Here is a summary of the replies I have had thus far regarding the proposed renaming of Bicester Town station :
From the Office of the Rail Regulator (ORR) :
- Network Rail does indeed own the station, which is merely operated by Chiltern
From Network Rail :
- To change the name, Chiltern must follow the “Station Change Procedure”
- ORR is ‘responsible for the above procedure
- provided there is no net cost to NR, they will “will respond to their application taking into account the regulatory requirements of the Station Change Procedure”.
From the Dept. for Transport (DfT) : “The Department does not have an approvals locus in the renaming of stations. This is a matter for the proposer to gather relevant stakeholder support and to agree the name change with the relevant operator(s) and Network Rail. It will then be for the train operator(s) to ensure the relevant contractual amendments are made to reflect the name change.”

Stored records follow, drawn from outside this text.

| formula | symmetry | system | theory | remark | result | expt. |
|---|---|---|---|---|---|---|
| GaAl2PAs2 | Imm2 | neutral point defect V_As, 30-atom cell, from the pure elements | MACE-MPA-0 (machine-learned potential) | - | formation energy 3.2 eV | - |
| MoS2 | - | isolated sheet | DFT (LDA) | doubtful: it includes the strain energy of another functional's geometry | E_form -1.0 eV/atom | - |
| HfZr2CN2 | P-3m1 | neutral Hf-on-Zr antisite, 24-atom cell, from the pure elements | DFT-PBEsol | - | formation energy -0.1 eV | - |
| (010)-oriented TiSi surface | Cmmm | 4.1 Å film | DFT-PBE | doubtful: it includes the strain energy of another functional's geometry | surface energy γ 1.0 J/m2 | - |
| FeB | Pnma | - | DFT-PBEsol | - | magnetic moment per atom 0.6 Bohr magnetons per atom | saturation moment per atom = 0.56 μB (extrapolated to 0 K) |
| ScGa2AlN4 | P-42m | point defect C_N, 25% C | DFT-PBEsol | - | cell parameter a 4.623 Å; cell parameter along the c axis 4.565 Å; average of the 4 shortest interatomic distances from the doping site 2.032 Å; atomic volume change ΔΩ/Ω_0 2.915 % | - |
| AlSb | F-43m | (110) surface, 19.8 Å film | DFT-PBEsol | - | CBM depth below vacuum 4.2 eV | electron affinity = 3.65 eV (single crystal, (110) face, photoelectric threshold minus gap) |
| Hf4Al2CN | P-3m1 | - | PET-OMat-S (machine-learned potential) | - | cell volume per atom 16 Å³/atom | - |
| Pt2CuAl6 | P-3m1 | neutral Pt-on-Al antisite (next to 6 Al, 3 Cu and 1 Pt), 36-atom cell | DFT-PBEsol | - | electronic DOS in a window of about ±0.4 eV centered on the Fermi energy 0.361 states/eV per atom | - |
| GeSiN2O | Cm | neutral point defect Si_Ge, 30-atom cell, from the pure elements | DFT (r2SCAN) | doubtful: it includes the strain energy of another functional's geometry | formation energy -2.8 eV | - |
| Ga5Al3Se8 | P3m1 | neutral point defect V_Se (site 6 of 8), 48-atom cell, from the pure elements | PBE+D4 | doubtful: it includes the strain energy of another functional's geometry | formation energy 2.8 eV | - |
| AlBN2 | P3m1 | point defect Mg_Al, 1 in 9 | DFT-PBE | - | substitution energy 3.5 eV | - |
| (11-20)-oriented Hg4ZnS5 surface | R3m | 6.2 Å film | DFT (LDA) | doubtful: it includes the strain energy of another functional's geometry | surface energy γ 0.4 J/m2 | - |
| NiAgCu2 | P-3m1 | - | EAM (force field) | - | single-crystal elastic constant C44 26.79 GPa; Poisson's ratio (Hill) 0.381; aggregate compressional wave velocity V_P 4.131 km s⁻¹; transverse elastic wave velocity in the polycrystal 1.810 km s⁻¹; θ_D from elastic constants 256.4 K | - |
| GePbN2O | Cm | - | MACE-MPA-0+D3(BJ) (machine-learned potential) | - | cell volume per atom 16 Å³/atom | - |
| delta-GaSe | - | isolated sheet, 1 layer | HSE06@PBE | - | theoretical bandgap 2.9 eV | GaSe (P63mc): band gap = 2.3 eV (film, 3 layers, 77 K, scanning tunnelling spectroscopy) |
| Ir3Al | Pm-3m | - | DFT-PBEsol | - | electronic DOS in a window of about ±0.4 eV centered on the Fermi energy 0.915 states/eV per atom | - |
| alpha-Si3N4 | P31c | point defect C_N (site 3 of 4), 1 in 16 | DFT (r2SCAN) | - | theoretical largest eigenvalue gap in the neighborhood of the Fermi level 3.284 eV; theoretical energy of the lowest unoccupied state relative to the highest occupied state 1.240 eV | undoped Si3N4 (P31c): optical gap = 5.6 eV (powder, diffuse reflectance edge) |
| (001)-oriented monoclinic GaAlO3 surface | - | 22.2 Å film | DFT-PBEsol | - | surface energy γ 1.3 J/m2 | - |
| HfTaSe4 | P2/m | isolated sheet, 2 layers | DFT (LDA) | - | electronic DOS in a window of about ±0.2 eV centered on the Fermi energy 0.386 states/eV per atom | - |
| (001)-oriented CeTe surface | Fm-3m | 6.2 Å film | RPBE | - | electron work function 3.1 eV | - |
| BiSeI | Pnma | Te substituting for I, 1 in 8 | PET-OMat-S+D3(BJ) (machine-learned potential) | - | substitution energy 1.5 eV | - |
| (10-10)-oriented MnPdGe surface | P-62m | 10.0 Å film | DFT (LDA) | - | electron work function 4.8 eV | - |
| (11-20)-oriented Cd2PI surface | P3m1 | 4.3 Å film | DFT-PBE | - | CBM depth below vacuum 3.2 eV | - |
| TiSn2NbS8 | P3m1 | point defect As_S (site 2 of 8), 4.17% As | PBE+D3(BJ) | - | cell parameter a 3.523 Å; cell parameter along the c axis 22.57 Å; average of the 3 shortest interatomic distances from the doping site 2.580 Å; atomic volume change ΔΩ/Ω_0 -0.692 % | - |
| (111)-oriented Al surface | Fm-3m | 7.0 Å film | DFT-PBEsol | doubtful | electronic DOS in a window of about ±0.2 eV centered on the Fermi energy 0.332 states/eV per atom | - |
| NiAs-type PtBi | P63/mmc | neutral Bi vacancy, 48-atom cell, Bi-rich | MACE-MPA-0 (machine-learned potential) | - | formation energy 2.0 eV | - |
| CdSnPAs | R3m | (11-20) surface, 8.5 Å film | DFT-PBEsol | - | CBM depth below vacuum 4.5 eV | - |
| 1T'-TaTe2 | C2/m | - | DFT-PBEsol | - | cell volume per atom 25 Å³/atom | volume = 26.32 Å³/atom (diffraction) |
| (010)-oriented orthorhombic PtSi surface | Pnma | 3.6 Å film | DFT-PBEsol | - | electron work function 5.1 eV | PtSi (Pnma): work function = 5.4 eV (approximate mid-value of reported values) |
| NaMgAs | P4/nmm | neutral point defect As_i, 48-atom cell, from the pure elements | AM05 | doubtful: it includes the strain energy of another functional's geometry | formation energy 1.9 eV | - |
| NbMoAs2 | Imm2 | (100) surface, 8.3 Å film | PET-OMat-S (machine-learned potential) | - | surface energy γ 1.7 J/m2 | - |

I have no idea what language that was written in, but it sure ain’t English. My best guess is that the following two points are made :
- Chiltern have only to persuade NR to effect the change, since there is currently no other operator
- they must gain stakeholder support before NR would respond positively (which they have patently failed to do).
They have yet to demonstrate the support of any ‘stakeholder’ other than the shopping mall concerned.
I am still awaiting a description of the Station Change Procedure from ORR, and how an objection may be made.
Meanwhile, I repeat my request for anyone who feels strongly on the matter (either way) to write to their Sir Tony Baldry (the local MP) who has promised to forward all material to his successor. (He has been a friend to our cause for many years and I wish him well.)
I thought it would be useful to affected residents to pass on the details I’ve been given of train movement on the new line :
- max speed : 100mph passenger, 75mph freight
- speed through Islip likely lower than this, as within 2m of Oxford Parkway (OPW) station
- passenger operation : 06.30 – 24.00
- passenger frequency : 2 trains per hour (tph) until March 2019, then 4tph, in each direction
- freight frequency : 2 trains per day until March 2019, then up to 1tph.
March 2019 is when EWR Phase 2 (Oxford – Bedford) service is currently anticipated.
I remain sceptical about train speed through Islip being reduced by proximity to OPW. There is considerable financial incentive to shave every second off journey time. (There is no requirement to reduce speed around the bends or through station.)
The above does not represent the final word. Electrification is still intended, and service level afterward remains ‘unknown’. Other operators are free to propose services which use the line as a link within the wider network. The capacity of the line is likely around 20tph (in each direction) with current signalling technology, and could perhaps increase further with a “moving-block” system.
Railfuture will be holding their AGM on Saturday 18th April 10.30 at West Oxford Community Centre, Botley Road (5min walk from Oxford station).
Adrian Shooter, former MD of Chiltern Railways, and the instigator of the Evergreen 3 project will be speaking, and perhaps taking a question or two.
Both Islip and Bicester Town (sic) stations are becoming recognisable, and it’s fun to compare the new ‘shed’ architecture with the timber and stone of old :
Both stations stood for more than a century, beginning with the Buckinghamshire railway, which terminated at Islip for two years because GWR refused access to their station in Oxford. Eventually separate track had to be constructed into a new station at Rewley Road, right next to the GWR one. One minor problem would have been the different track gauge – Brunel sensibly built with a wider one.
There is more history of Bicester station here, and of Islip station here.
Network Rail have informed me that the original ramp leading down from Bletchingdon Road to the western platform at Islip station will definitely be reinstated, removing the need to cross via the footbridge from the eastern one. (Sadly, this will see the demise of the green verge, and its daffodils, on the northern side of the road bridge, but arguably in a good cause.)
A neighbour has kindly passed an aerial view of the works in Islip from the cockpit of his glider.
I regret that my last word is to pass on what a local resident has been told, confirmed by a workman, that the project is significantly behind schedule. Just how much behind remains unclear. The Consortium will no doubt deny this, and it also remains possible that any loss of progress can be made up now that spring is here, and conditions improve.
We can but wait and see.
As construction progresses, there is growing concern about the degree of noise along the line and the limited amount of abatement included. Wolvercote residents appear to have won an improvement known as “silent track”, which makes one wonder why this is not to be used elsewhere, such as within Bicester and Islip, and neighbouring Wendlebury, where a riding school is threatened with closure because Network Rail has thus far refused a noise barrier (story here).
Many residents are going to be profoundly affected by noise, including yours truly who lives but 100m away. Remember that your back yard may be next.